The lecturers accused the university council of spending a lot of money on Prof. Arthur Sserwanga, the Vice Chancellor, yet they were being paid what they called peanuts which also delayed.

The lecturers said Prof Sserwanga was earning 25 million Shillings per month while they were paid between 800,000 Shillings to three million Shillings.

The lecturers' strike angered students who also went on rampage protesting failure by the lecturers to teach them. They destroyed university property prompting police to deploy at the campus. Management later closed the university.

The students also accused the university of failing to fix broken toilets as well as clear the bush around the main campus.

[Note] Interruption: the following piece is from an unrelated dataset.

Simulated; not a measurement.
{"formula": "Na3Cd2USe6", "space_group": "C2/m", "property": "magnetic ordering temperature, exchange couplings and magnons", "method": {"name": "r²SCAN+rVV10 fit to collinear orders' energies, with a classical Monte Carlo", "program": "The DFT code and UppASD 6.0.2", "known_error": "Our tests had too few crystals with such spins to give its error."}, "notes": ["These values belong to the calculated collinear order, which may well not be the real one, and another order would have others.", "The couplings are from the energies of collinear orders, with the relaxed crystal held. 10 runs were made, in cells of up to 24 atoms. The k-meshes have 18 to 24 points.", "The Curie–Weiss temperature is much rougher than an ordering temperature, and can have the wrong sign where couplings compete.", "With the same couplings, quantum spins S would have mean-field and Curie–Weiss temperatures (S + 1)/S times as large as these classical ones.", "The remaining notes are on the crystal's structure and ground state.", "A partly filled 5f shell has several states in r²SCAN, and a calculation can end in one that is up to 0.1 eV per atom above the lowest, with another gap and another ranking of the magnetic orders.", "The ground state's moments on uranium are the spins alone, without the orbital moments that spin–orbit coupling brings. The real moments on uranium, and their order, may be quite different, or they may vanish.", "r²SCAN puts the filled 5f levels of uranium too high and the empty ones too low, so the real gap may be much wider than r²SCAN's.", "r²SCAN+rVV10 can choose the wrong magnetic order, or give one to a crystal that really has none."], "caution": "Some of these results are doubtful; see the notes after them.", "values": {"neel_temperature_K": null}, "structure": {"cell": {"a": 6.949, "b": 12.038, "c": 7.303, "beta": 108.48}, "sites": [["Na", "2a", 0, 0, 0], ["Na", "4g", 0, 0.3307, 0], ["Cd", "4h", 0, 0.1663, 0.5], ["U", "2d", 0, 0.5, 0.5], ["Se", "4i", 0.2514, 0, 0.731], ["Se", "8j", 0.24, 0.3369, 0.7318]], "relaxed_in": "r²SCAN+rVV10", "starting_structure": "a calculated one from the Alexandria database"}, "ground_state": {"method": "r²SCAN+rVV10", "program": "dft", "energy_above_hull_meV_per_atom": 8, "magnetic_order": "antiferromagnetic"}, "notes_on_the_results": {"notes": ["Because of the f moments of U, none of the figures below is given as a value.", "They are fitted to E = −Σ J e·e over pairs of unit vectors, so a positive J favours parallel spins. There are 5 couplings, out to 9.2 Å, which take in those of longer bonds. They have as many terms as there are energies, so nothing tests the fit. The spins are U 1.0 μB, as their shares of the net moment when all are parallel. Spin–orbit coupling is left out, and the functional describes the f moments of U badly, so what follows may be far from the truth.", "The chief couplings in meV, each with the first atom's number of such neighbours and how their spins lie: U–U −0.43 (2 at 6.95 Å, parallel), −0.40 (4 at 6.95 Å, opposed), −0.18 (2 at 7.30 Å, opposed), −0.42 (2 at 8.33 Å, opposed), −0.17 (4 at 9.25 Å, parallel).", "All of one atom's couplings add up to: U +1.27 meV. In such a sum each counts as positive where it favours this order. In the model, parallel spins lie 2.8 meV per spin above this order, with the structure held.", "Cooled in UppASD, the model ends in a spiral or canted state, 0.25 meV per spin below this order. That gain is 28.1% of the cooled state's energy. In that state the U–U pairs at 6.95 Å that are parallel in this order have a mean cosine of −0.92, and the U–U pairs at 6.95 Å that are opposed in this order have a mean cosine of −0.20.", "In a classical Monte Carlo (UppASD) the cooled state orders at 3.7 K, against 6.8 K in mean field. That state isn't the collinear order that was calculated. The order's stiffness depends on distant couplings, which stand in for all longer ones, so the Monte Carlo's figure is rough. The Curie–Weiss temperature is −17 K for these classical spins."]}, "run_times": {"this_property": ["r²SCAN+rVV10 single point, 10 runs (24 atoms, spin-polarised): from 8 s (18 k-points) to 49 s (24 k-points) on 16 vCPUs, summing to 3.6 min.", "UppASD, classical Heisenberg Monte Carlo temperature scan with the model's ground state (2 spins and 14 couplings per cell, supercells of some thousands of spins): 1.7 min on 16 vCPUs (AMD EPYC).", "Together these used 85 vCPU-minutes."]}}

After a series of meetings, the University Council has resolved to reopen the two university campuses on December 2. Both the main campus in Masaka and Kakeeka campus in Kampala are expected to reopen and complete the remaining semester.

The university council, however, wants all lecturers to reapply for jobs.

Prof. Arthur Sserwanga, the Vice Chancellor has confirmed the reopening plans of the university but declined to speak about other issues.

Yosefu Lukyamui, the Public Relations Officer has confirmed that all employees will need to apply for jobs afresh. He notes that some lecturers inciting the general university community could lose their jobs.

Lukyamuzi says the university is currently struggling financially, which makes it hard to raise resources to meet its obligations. He explains that the university entirely depends on students' tuition which is not enough.

The university staff association is expected to convene a meeting next Friday to discuss their fate.

Early this year, Lady Justice Julia Ssebutinde, the University Chancellor, threatened to resign over continued strikes at the university. She noted that she felt embarrassed to hear repeated strikes by students.